In Problems \(1-20\), find the numbers \(c\) that make \(f(x)\) into (A) a continuous function and (B) a differentiable function. In one case \(f(x) \rightarrow f(a)\) at every point, in the other case \(\Delta f / \Delta x\) has a limit at every point. $$ f(x)=\left\\{\begin{array}{cc} (\tan x) / x & x \neq 0 \\ c & x=0 \end{array}\right. $$

Short Answer

Expert verified
The number \(c = 1\) makes \(f(x)\) continuous and differentiable.

Step by step solution

01

Check Continuity at x=0

For continuity at a point, the function must be defined at that point, and the left-hand and right-hand limits at that point must equal the function's value. Thus, for continuity at \(x = 0\), we need \(\lim_{x \to 0} f(x) = f(0) = c\). We first check \(\lim_{x \to 0} (\tan x)/x\). Using the limit property, \(\lim_{x \to 0} \frac{\tan x}{x} = \lim_{x \to 0} \frac{\sin x}{x \cos x} = \lim_{x \to 0} \frac{1}{\cos x} \cdot \lim_{x \to 0} \frac{\sin x}{x} = 1 \), since \(\frac{\sin x}{x}\to 1 \) and \(\cos 0 = 1\).
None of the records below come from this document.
Relaxed structures: ZrN

In ZrN, every Zr atom was replaced by Ti, Nb, In or Hf. Each began in the structure of ZrN, and the atoms and the lattice relaxed within its symmetry.

ZrN (Fm-3m), relaxed in PBE (GPAW):
{"group": "Fm-3m", "cell": {"a": 4.584}, "sites": [["N", "4a", 0, 0, 0], ["Zr", "4b", 0, 0, 0.5]]}

ZrN (Fm-3m), relaxed in PBEsol (SIESTA):
{"group": "Fm-3m", "cell": {"a": 4.566}, "sites": [["N", "4a", 0, 0, 0], ["Zr", "4b", 0, 0, 0.5]]}

NbN (Fm-3m), unstable to distortion according to a learned potential, relaxed in PBEsol (SIESTA):
{"group": "Fm-3m", "cell": {"a": 4.394}, "sites": [["N", "4a", 0, 0, 0], ["Nb", "4b", 0, 0, 0.5]]}

InN (Fm-3m), relaxed in PBE (GPAW):
{"group": "Fm-3m", "cell": {"a": 4.697}, "sites": [["In", "4b", 0, 0, 0.5], ["N", "4a", 0, 0, 0]]}

InN (Fm-3m), relaxed in AM05 (VASP):
{"group": "Fm-3m", "cell": {"a": 4.647}, "sites": [["In", "4b", 0, 0, 0.5], ["N", "4a", 0, 0, 0]]}

HfN (Fm-3m), relaxed in AM05 (VASP):
{"group": "Fm-3m", "cell": {"a": 4.484}, "sites": [["Hf", "4b", 0, 0, 0.5], ["N", "4a", 0, 0, 0]]}

InN (Fm-3m), held on the lattice of ZrN, relaxed in PBE (GPAW):
{"group": "Fm-3m", "cell": {"a": 4.584}, "sites": [["In", "4b", 0, 0, 0.5], ["N", "4a", 0, 0, 0]]}

InN (Fm-3m), held on the lattice of ZrN, relaxed in AM05 (VASP):
{"group": "Fm-3m", "cell": {"a": 4.55}, "sites": [["In", "4b", 0, 0, 0.5], ["N", "4a", 0, 0, 0]]}

InN (Fm-3m), held on the lattice of ZrN, relaxed in PBEsol (SIESTA):
{"group": "Fm-3m", "cell": {"a": 4.566}, "sites": [["In", "4b", 0, 0, 0.5], ["N", "4a", 0, 0, 0]]}

Relaxed structures: CdZnTe2

The crystal structure of CdZnTe2 was changed from P-4m2 to I-42d or R3m. The composition was held, and the atoms and the lattice relaxed within each structure's symmetry.

CdZnTe2 (I-42d), relaxed in r2SCAN (VASP):
{"group": "I-42d", "cell": {"a": 6.352, "c": 12.573}, "sites": [["Cd", "4b", 0, 0, 0.5], ["Te", "8d", 0.2254, 0.75, 0.125], ["Zn", "4a", 0, 0, 0]]}

Relaxed crystal structures

Ba5IrAu2 (C2/c), relaxed in r2SCAN:
{"group": "C2/c", "cell": {"a": 19.182, "b": 7.768, "c": 8.553, "beta": 96.87}, "sites": [["Ba", "4e", 0, 0.0698, 0.25], ["Ba", "8f", 0.1023, 0.3888, 0.9205], ["Ba", "8f", 0.2125, 0.0688, 0.3029], ["Ir", "4c", 0.25, 0.25, 0], ["Au", "8f", 0.096, 0.2082, 0.5681]]}

Rb3AuSn4 (Pmmn), relaxed in r2SCAN:
{"group": "Pmmn", "origin": 2, "cell": {"a": 7.257, "b": 13.238, "c": 6.629}, "sites": [["Rb", "2a", 0.25, 0.25, 0.057], ["Rb", "4e", 0.25, 0.0071, 0.6697], ["Au", "2b", 0.25, 0.75, 0.8142], ["Sn", "4e", 0.25, 0.633, 0.1664], ["Sn", "4f", 0.5353, 0.25, 0.5388]]}

Rb3AuSn4 (Pmmn), relaxed in HSEsol:
{"group": "Pmmn", "origin": 2, "cell": {"a": 7.064, "b": 13.226, "c": 6.552}, "sites": [["Rb", "2a", 0.25, 0.25, 0.0518], ["Rb", "4e", 0.25, 0.0055, 0.6718], ["Au", "2b", 0.25, 0.75, 0.8142], ["Sn", "4e", 0.25, 0.6345, 0.1689], ["Sn", "4f", 0.5292, 0.25, 0.5376]]}

Cs3AuPb4 (Pmmn), relaxed in r2SCAN:
{"group": "Pmmn", "origin": 2, "cell": {"a": 7.475, "b": 14.097, "c": 6.937}, "sites": [["Cs", "2a", 0.25, 0.25, 0.0483], ["Cs", "4e", 0.25, 0.002, 0.6745], ["Au", "2b", 0.25, 0.75, 0.8155], ["Pb", "4e", 0.25, 0.6357, 0.1676], ["Pb", "4f", 0.5315, 0.25, 0.535]]}

Pr3Au3Bi4 (I-43d), relaxed in r2SCAN:
{"group": "I-43d", "cell": {"a": 10.315}, "sites": [["Pr", "12a", 0.375, 0, 0.25], ["Au", "12b", 0.875, 0, 0.25], ["Bi", "16c", 0.0874, 0.0874, 0.0874]]}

Therefore, \(c = 1\) for \(f(x)\) to be continuous.
02

Verify Differentiability at x=0

For differentiability, \(f(x)\) must first be continuous at \(x=0\), which we have ensured by setting \(c=1\). Now, we need \(\lim_{x \to 0} \frac{f(x)-f(0)}{x-0}\) to exist, which is \(\lim_{x \to 0} \frac{(\tan x)/x - 1}{x}\). Simplifying, consider \(g(x) = \frac{\tan x}{x}\) and evaluate the limit \(\lim_{x \to 0} \frac{g(x)-1}{x}\). Using Taylor expansion, \(\tan x \approx x + \frac{x^3}{3}\) near zero gives \(\frac{\tan x}{x} \approx 1 + \frac{x^2}{3}\). Thus, \(\lim_{x \to 0} \frac{g(x)-1}{x} = \lim_{x \to 0} \frac{x^2/3}{x} = 0\), so the function \(f(x)\) is differentiable at \(x = 0\) when \(c = 1\).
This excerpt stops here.